You might expect any stage version of a Joan Crawford film to be a satire in the style of Charles Busch, with a fabulous drag performer in the Crawford role. Adaptor-director Julie Kramer, however, opts for a more straightforward staging of “The Best of Everything,” Rona Jaffe’s best-selling 1958 novel about young women seeking love and careers while they toil as secretaries at a paperback publishing firm. Kramer adheres more closely to the book than 1959’s Technicolor movie adaptation. Long before “Valley of the Dolls” and “Sex in the City,” Jaffe’s novel was something of a sensation because it honestly portrayed the sex lives of ambitious career girls, not all of whom saw marriage as their ultimate goal.

There’s always the danger of imitation when a famous film is translated to the stage, but that pitfall is expertly avoided here. The movie drips with melodrama and today is little more than a campy hoot featuring Crawford at her most bitchy, but in this neatly packaged stage version, Kramer offers only a hint of parody. (For instance, at the office Christmas party the steno pool dances with male cardboard cutouts—indicating that their prospective boyfriends are identical and flat.) The director mostly presents the material without irony, so what emerges is an unflinching portrait of the sexual mores of the late 1950s in ultra-sophisticated Manhattan. Through this unfiltered perspective on the past, we see how women’s lives have altered in the ensuing decades, yet that they are still held to different standards than their male counterparts.

The Crawford part, Miss Farrow, a ruthless editor carrying on an affair with a married executive in the company, is memorable but not the lead. The focus is on Caroline, a Radcliffe grad who is recovering from a broken romance and seeking to climb the corporate ladder along with the men; she won’t settle for being a secretary or a discarded plaything. There’s also needy and naïve April, gossipy Mary Agnes, flamboyant and unstable Gregg, and sarcastic Brenda. Rather than treat them as punchlines, the actors and Kramer present these characters as real women dealing with the constraints of their time.

□ □ □ □ □

Exercise goal: List the names of all the characters from "The Best of Everything" that appear in the theater review, in the order in which they are first mentioned.

Data under study:

□ □ □ □ □

DFT results

Within rev-vdW-DF2//r²SCAN+rVV10, the reaction OH* + ethanedithiol → C2H5S2* + H2O (ethanedithiol = 1,2-ethanedithiol) on a-SiO2 with an OH site density of 4.1 sites/nm² (lateral cell area: 1.45 nm²) (remark: not checked against measurements; one patch of a glass that a learned potential made; the slab has a lower form) is found to have a ΔE, separated reactants → adsorbed products of -0.25 eV, a reaction energy from the separated reactants to the separated products of 0.38 eV, a reaction energy including product desorption, relative to the separated reactants, with the surface annealed of 0.23 eV and an energy cost of desorbing the volatile by-product of 0.64 eV.

The band of the scissor of NH2 bonded to Si (one mode per cell) at the reacting site after the step N-H* + SiMe3Cl → N-SiMe2Cl* + CH4 on β-Si3N4(0001) with surface densities of 6.0 nm⁻² for NH2 and 6.0 nm⁻² for NH (lateral cell size 1.5 nm²) was studied in DFT (PBEsol) (remark: such values missed their lab check in r2SCAN+rVV10; the product may have lower forms), where its band position (harmonic approximation) equals 1453 cm^-1.

Within PBE0-D3(BJ)//ωB97X-D3(BJ), the production of OH⁻ plus HOPHO by dissociative attachment of a free electron to vapor-phase H3PO3 (parent molecule: phosphonic acid) (remark: not checked against measurements) is found to have an Eth (thermochemical, 0 K) of 3.30 eV.

Within rev-vdW-DF2, an ordered monolayer of the carboxylic acid C5H10O2 (R-COOH → RCOO* + ½ H2, R = butyl) on clean Co(0001) (remark: not checked against measurements; a small difference, which magnifies errors) is found to have a differential reaction energy per molecule from 3.81 to 4.76 molecules/nm² (negative = favorable) of -1.4 eV and a differential reaction energy per molecule from 4.76 to 5.44 molecules/nm² (negative = favorable) of -0.7 eV.

the reaction Al(N(CH3)2)3* + Ti(N(CH3)2)2Cl2* → Al(N(CH3)2)3Cl* + Ti(N(CH3)2)2Cl* on Al-terminated Al3Ti(110) was studied in r²SCAN+rVV10//rev-vdW-DF2 (remark: the same calculation in rev-vdW-DF2 missed its lab check; close to its periodic image, so may depend on the cell's size; a much lower path may exist), where its ΔE‡ from the separately adsorbed reactants equals 1.54 eV.

monolayer CdBr2 on monolayer InSe (parallel, AbbA CaB stacking) (bottom-up stacking notation, uppercase anions, strained into a commensurate 1×1 cell) was studied in rev-vdW-DF2 (remark: not checked against measurements; sensitive to the choice of valence shells), where its ΔE relative to the AbbA BcA configuration equals -0.59 meV per unit cell and its vdW gap d_vdW (atomic plane to atomic plane) equals 3.096 Å.

Within r2SCAN meta-GGA, an O vacancy near an interface of the Hf0.5Zr0.5O2/SiO2/Si(001) stack (0.1 Å into the amorphous Hf0.5Zr0.5O2 from interface 3, the second interface of SiO2 with Hf0.5Zr0.5O2, at a site bonded to 1 Si + 1 Zr) (remark: one site in one model; a lower structure may be missing; the same calculation in HSE06 missed its lab check) is found to have a U_eff (q = +1) of -1.58 eV.

an isolated Mg⁰–Zr⁰ atom pair (lowest-energy state found, classical scattering from the repulsive branch, as a function of c.m. collision energy) was studied in scalar-relativistic PBE0 (remark: not checked against measurements), where its MTCS at 100 eV equals 3.72 Å², its MTCS at 300 eV equals 2.04 Å², its MTCS at 1000 eV equals 0.992 Å² and its MTCS at 3000 eV equals 0.462 Å².

Within ωB97M-V/SMD//B3LYP-D4, the second transition state in the aqueous cleavage of the Ge-N bond of Ge(OH)3-NHGe(OH)3 (a cluster model of the oxidised surface of a nitride of Ge) by F⁻ (3 further explicit waters, etchant at 1 mol/L, associative path; at this point: H transfer) is found to have a WBI(Ge–N_leaving) of 0.51, an IAO net charge q(Ge) of the central atom of 1.73 e and a q_IAO(leaving N) of -0.97 e.

Within a collision-limit estimate on ωB97M(2)//PBE0-D3(BJ), the gas-phase reaction [ZnHCl]2 → 2 ZnHCl (remark: not checked against measurements) is found to have an upper limit of log10 k∞ (k∞ in s⁻¹) at 200 °C of 8.2, an upper limit of log10 k∞ (k∞ in s⁻¹) at 300 °C of 9.6 and an upper limit of log10 k∞ (k∞ in s⁻¹) at 400 °C of 10.6.

Within r²SCAN on r²SCAN+rVV10 geometries, a surface Cu atom (bonded to 9 Cu, and to C of the adsorbate; 0.1 Å above the adsorbate-free surface's top heavy atom; one of 2 alike) beside intact adsorbed CoCp(CO)2 on clean Cu(111) (surface concentration Γ = 1.14 nm⁻²) is found to have a net Bader charge of the copper atom in the ground state of 0.07 e, an atoms-in-molecules (AIM) charge on Cu with the core vacancy present and its charge counted of 0.55 e and a peak-to-peak variation of the initial-state copper 2p3/2 shift among like atoms of 0.07 eV.

Within r²SCAN+rVV10//rev-vdW-DF2, atomic hydrogen on the (0001) surface of ruthenium precovered with 1.9 ethylcyclopentadienyl groups per square nanometer (simulation cell of 1.59 nm² in the surface plane) (remark: the same calculation in rev-vdW-DF2 missed its lab check on clean surfaces) is found to have an energy of formation from H2(g) of -0.72 eV.

the reaction GeH2(GeH3)(g) → GeH2(g) + GeH3(g) was studied in PBE0-D3(BJ)//ωB97X-D3(BJ) (remark: not checked against measurements), where its ΔE_diss(0 K) equals 2.02 eV.

Within r²SCAN + SOC, Zr3O [R-3c] (r2SCAN structure) is found to have a ballistic conductance per unit area across the (0001) plane of 0.296 ×10¹⁵ S/m², a ballistic conductance per unit area across the (10-10) plane of 0.169 ×10¹⁵ S/m², a ballistic conductance per unit area across the (11-20) plane of 0.168 ×10¹⁵ S/m² and a ballistic conductance per unit area across the (10-11) plane of 0.186 ×10¹⁵ S/m².

aqueous [Fe(NH3)2(OH)(H2O)3]²⁺ (octahedral, sextet) was studied in ωB97M-V/SMD//B3LYP-D4 with no outer waters, where its Fe–NH3 Wiberg bond index equals 0.29, its Wiberg index W_Fe–OH equals 0.69, its smallest Wiberg bond order among the Fe–OH2 bonds equals 0.15 and its Fe–H₂O Wiberg bond order (highest value) equals 0.19.

the formation of H⁺ and BH2(CO) by cleavage of the rearranged molecular ion BH3(CO)⁺ in the gas phase was studied in ωB97M-V//ωB97X-D3(BJ) (remark: not checked against measurements), where its E_diss at 0 K equals 6.20 eV.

□ □ □ □ □

Exercise answer: Miss Farrow, Caroline, April, Mary Agnes, Gregg, Brenda